The panel also turned down the defense's claim that the judge abused his discretion when he declined to dismiss a gun enhancement that added 25 years to life to Holder's sentence, finding that "the record here affirmatively shows the trial court fully understood and properly exercised its discretion when it declined to dismiss the firearm enhancement."

"The court emphasized its responsibility to consider and evaluate the mitigation evidence presented by the defense, particularly the evidence of appellant's history of mental illness, and it indicated that the sentence it was about to pronounce balanced appellant's mitigating evidence with the devastation appellant had caused to the victims and their families," Lui wrote, with Associate Justices Judith Ashmann-Gerst and Brian Hoffstadt concurring in the ruling.

Along with the first-degree murder charge, Holder was found guilty in July 2022 of two counts of attempted voluntary manslaughter and assault with a firearm involving two other men who were injured in the shooting and one count of possession of a firearm by a felon.

Jurors also found true allegations that he personally and intentionally discharged a handgun and that he personally inflicted great bodily injury on one of the two surviving victims.

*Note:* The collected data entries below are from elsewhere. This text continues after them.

First-principles data

formula  space group  system  functional  remark  result  experimental value
MnCoAs  P-62m  -  DFT-r2SCAN  -  energy of formation -0.28 eV/atom  -
K₄Ni₃F₁₁  #65  -  r²SCAN+U  -  energy of formation -2.60 eV/atom  -
orthorhombic calcium metatantalate  -  -  DFT-r2SCAN  -  density 7.41 g/cm³; energy above competing phases -29 meV/atom; cohesive energy 7.18 eV/atom  -
Cs₂Mo₆O₁₉  #225  -  DFT-r2SCAN  -  net moment 0.00 μB/atom  -
SmCu2O4  I41/a  no spin  DFT-PBE  -  density 6.95 g/cm³; states at Fermi level 0.80 per eV per atom  -
Li₂SrOs₂O₇  #139  -  r²SCAN linear response, mean field  -  mean-field Néel temperature by linear response 985 K  -
BeIn₂S₄  #121  -  DFT-HSE06  -  calculated least direct gap 2.77 eV; density 3.81 g/cm³; energy above competing phases 0 meV/atom  -
La2TiVO6  R-3  -  DFT-HSE06  -  net moment 0.00 μB/atom  -
Gd2MnFeO6  P21/c  -  r²SCAN+U+rVV10  the magnetic order is undecided  net moment 0.00 μB/atom  -
La₅V₄N₁₀  #139  -  DFT-PBE  -  shear modulus 94 GPa; Young's modulus 233 GPa  -
Pd₃As₅Br₂₁  #2  -  DFT-HSE06  -  calculated least direct gap 2.03 eV  -
GdRuPO  P4/nmm  -  DFT-r2SCAN  -  density 7.95 g/cm³; energy above competing phases -78 meV/atom; cohesive energy 6.33 eV/atom; states at Fermi level 0.30 per eV per atom  -
Ca2CuO2Cl2  I4/mmm  -  DFT-r2SCAN  -  spin polarisation of a current along its best direction 0.0 %; largest altermagnetic splitting 0.00 eV; mean altermagnetic splitting 0.000 eV  -
LiNiFe₂F₈  #2  -  r²SCAN+U  -  volume 11.3 Å³/atom  -
Cr₅F₁₄  #83  -  DFT-PBE  -  energy of formation -2.56 eV/atom  -
NaCaSb  #216  -  DD-r²SCANH with spin-orbit coupling  -  calculated band gap 2.52 eV  -
LiScU₂O₈  #12  -  DFT-r2SCAN  -  energy of formation -3.27 eV/atom  -
TlCu₂O₂  #74  -  DFT-r2SCAN  -  net moment 0.00 μB/atom  -
cristobalite-type boron phosphate  -  -  DD-RSH-CAM  -  calculated band gap 12.42 eV  -
ScSi₂O₄(OH)₃  #1  -  r²SCAN+rVV10  -  energy of formation -2.45 eV/atom  -
VFeSb  Cmcm  -  DFT-r2SCAN  -  volume 15.4 Å³/atom  -
Li₃GaBr₄  #221  -  r²SCAN+rVV10  -  net moment 0.00 μB/atom  -
Al₃PSe₃  #20  -  DFT-r2SCAN  -  volume 23.6 Å³/atom  -
CaMg₃Mn₂N₄  #156  -  DFT-HSE06  -  calculated least direct gap 1.90 eV  -
RbNbS₂  #194  -  DFT-HSE06  -  calculated least direct gap 1.52 eV  -
LaCuGe  P63/mmc  -  DFT-r2SCAN  -  density 6.91 g/cm³; cohesive energy 4.65 eV/atom; states at Fermi level 0.19 per eV per atom  -
BaHgTe₂  #26  -  r²SCAN+rVV10  -  energy of formation -1.14 eV/atom  -
Be₃P₄O₁₃  #1  -  DFT-r2SCAN  -  volume 12.4 Å³/atom  -
Cs₄FeN₂I₂  #71  -  r²SCAN+rVV10  -  calculated least direct gap 1.02 eV  -
Li₃Co₂(PO₄)(P₂O₇)  #1  -  r²SCAN+U  -  volume 12.0 Å³/atom  -
Mn₂FeSbO₆  #146  -  DFT-r2SCAN  -  density 5.68 g/cm³; energy above competing phases 26 meV/atom; cohesive energy 4.86 eV/atom  Mn2FeSbO6 (ilmenite type, R-3): density 5.63 g/cm³
SrMg₂As₂  #164  -  DFT-PBE  -  energy of formation -0.97 eV/atom  -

The judge refused in December 2022 to reduce Holder's conviction to second-degree murder or voluntary manslaughter, with the 60-years-to-life sentence subsequently being handed down in February 2023.

Deputy District Attorney John McKinney noted in his sentencing memorandum that Holder "used two handguns during the commission of his crimes" and "inflicted 11 gunshot wounds with no less than 10 separately fired shots into the body of Asghedom from close range" and that he "kicked Asghedom in the head while he lay dying on the ground."

Defense attorney Aaron Jansen said at the sentencing that his client was already the subject of death threats and that "his life in prison is going to be hell for as long as it lasts."